Excerpt provided section start

Statistics about resumes in general indicate that roughly three-quarters of them are misleading and more than half contain outright falsehoods. No separate statistics have been broken out for lawyer resumes, but lawyers are people and job-seekers, so beware.

For the careful reader, there are red flags. Use of the plural – “we,” “the firm has,” “the group has” – as opposed to ”I have” when describing experience or cases tried should raise questions. It is often intended to hide the fact that the person hasn’t done it individually. An interviewer should probe beyond the generality and get specifics about what the candidate has done.

Failure to list results and dates also should raise a red flag. It may be appropriate if confidentiality is an issue. However, when the word “successful” is used to describe the result of the engagement, one needs to ask what “successful” means and to whom. If the case list omits dates, you may be shocked to find that glowing achievements are many years old, and the lawyer hasn’t tried a case for years.

Excerpt provided section end

- [Required work]: According to the text on misleading resumes, what is use of the plural, such as "we" or "the firm has," often intended to hide?

Data shown section start

With HSE06, we obtain for RbLiSiF6 (P312) an electron effective mass of 0.64 mₑ.
Calculations on GeH3BrClF (Pnma) with HISS yield an electron effective mass of 2.13 mₑ.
Simulation summary

InAl4As3Sb2 (space group Imm2), (010) surface, 8.4 Å film / GGA-PBEsol / calculated band gap 0.69 eV
Y2Cu2Ga (space group C2/c), (100) facet, 9.1 Å film / r2SCAN+rVV10 / calculated band gap 0.00 eV
TiNb7 (space group I4/mmm), (100) surface, 11.5 Å film / r2SCAN+SOC / work function 4.58 eV
V2Ru (space group P-3m1) / MACE-MPA-0 (machine-learned potential) / energy of formation -0.29 eV/atom
TaHf2S4Se2 (space group Cm) / r2SCAN+D3(BJ) / calculated band gap 0.00 eV
BaIr8P4 (space group I4/m), (110) surface, 22.0 Å film / r²SCAN / surface energy 1.85 J/m2
GaTaO4 (space group Pnc2), neutral Ta-on-Ga antisite, 24-atom cell / DD-RSH-CAM / calculated widest gap near the Fermi level 3.693 eV / calculated gap between filled and empty levels 2.279 eV; vs observed: undoped GaTaO4 (P2/c): band gap = 4.61 eV (powder, diffuse reflectance)
rubidium tetrafluoromanganate(II) (space group C2/m) / r²SCAN / lattice constant a 5.967 Å / lattice constant b 5.968 Å / lattice constant c 7.535 Å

First-principles data

Mg<sub>3</sub>ZnO<sub>4</sub> in Cmmm, no. 65 ((001) biaxial strain, ε = -1%) was studied in evGW@r²SCAN, where its calculated band gap equals 7.10 eV. Within hybrid DFT (HSE06), zinc sulfide (ZnS) in R3m, no. 160 ((0001)-plane biaxial strain: +4.5%, cell clamped out of plane) is found to have a calculated band gap of 2.81 eV. As measured, unstrained ZnS (zinc blende, F-43m) has a band gap of 3.7 eV. Sr2CuO3 in Immm (-2% uniaxial strain along [001]) was studied in HISS, where its calculated band gap equals 0.00 eV. Experimentally, unstrained Sr2CuO3 (single-chain cuprate, Immm) has a band gap of 1.5 eV. Within rVV10, bismuth bromide (BiBr<sub>3</sub>) in C2/m, no. 12 is found to have a calculated band gap of 2.44 eV. Within r²SCANh+SOC, Cd3Hg2STe4 in R3m is found to have a calculated band gap of 0.41 eV. Ag<sub>4</sub>S<sub>3</sub> in I4<sub>1</sub>/amd, no. 141 was studied in DFT (LDA), where its calculated band gap equals 0.00 eV. TlSrFCl<sub>2</sub> in P2<sub>1</sub>/m, no. 11 (cell parameters taken from TlCdFCl<sub>2</sub>) was studied in hybrid DFT (HSE06), where its calculated band gap equals 5.17 eV. Pt<sub>4</sub>TeS<sub>3</sub> in Pm, no. 6 was studied in r²SCAN+rVV10, where its calculated band gap equals 0.00 eV. Within r²SCAN+rVV10, AuCrS2 in R-3m is found to have a calculated band gap of 1.20 eV. Ag<sub>2</sub>SbAlSe<sub>4</sub> in I-4, no. 82 was studied in hybrid DFT (HSE06), where its calculated band gap equals 1.54 eV. Within DSH, Al<sub>4</sub>As<sub>3</sub>Sb in Pmm2, no. 25 (external pressure of 3 GPa) is found to have a calculated band gap of 1.46 eV. Within PBEsol+SOC, Au2CdCe in Fm-3m is found to have a calculated band gap of 0.00 eV.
Simulation summary

Calculations on KTlPb [P4/nmm] with r2SCAN yield a net magnetization of 0.00 μ_B/atom.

Computed values

compound	system	functional	remark	¹⁷O C_Q [MHz]	asymmetry ηQ of the quadrupole coupling tensor
amorphous InGaZnO₄ with a low mass density of 5.24 g cm⁻³	O atom (bonded to 1 In, 1 Ga and 1 Zn; to 2 In, 1 Ga and 1 Zn without the defect; 2.63 Å from the defect) at an O vacancy holding two H (charge +2; as one H on metal and a hydroxyl; the missing O was bonded to 2 In and 2 Zn; nearest metals Zn at 1.9 Å, Zn at 2.0 Å, In at 2.3 Å, In at 2.7 Å and Ga at 3.5 Å)	DFT (r2SCAN)	such values missed their lab check; a learned potential made the glass	3.88	0.76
At the RPBE level, the (010) RhBi surface in #63 shows a CO adsorption energy using the revised PBE functional of Hammer, Hansen and Nørskov of -1.38 eV.
According to r2SCAN meta-GGA, La₆Nb₅SiO₂₄ in #2 has a cell volume per atom of 13.9 Å³ per atom.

| crystal | symmetry | functional | net magnetic moment [μB/atom] |
|---|---|---|---|
| NbCrCo2 intermetallic | P4/mmm, no. 123 | r2SCAN meta-GGA | 0.00 |
| MgGeO3 | C2221, no. 20 | r2SCAN meta-GGA | 0.00 |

Data shown section end

- [Task result]: The fact that the person hasn't done it individually.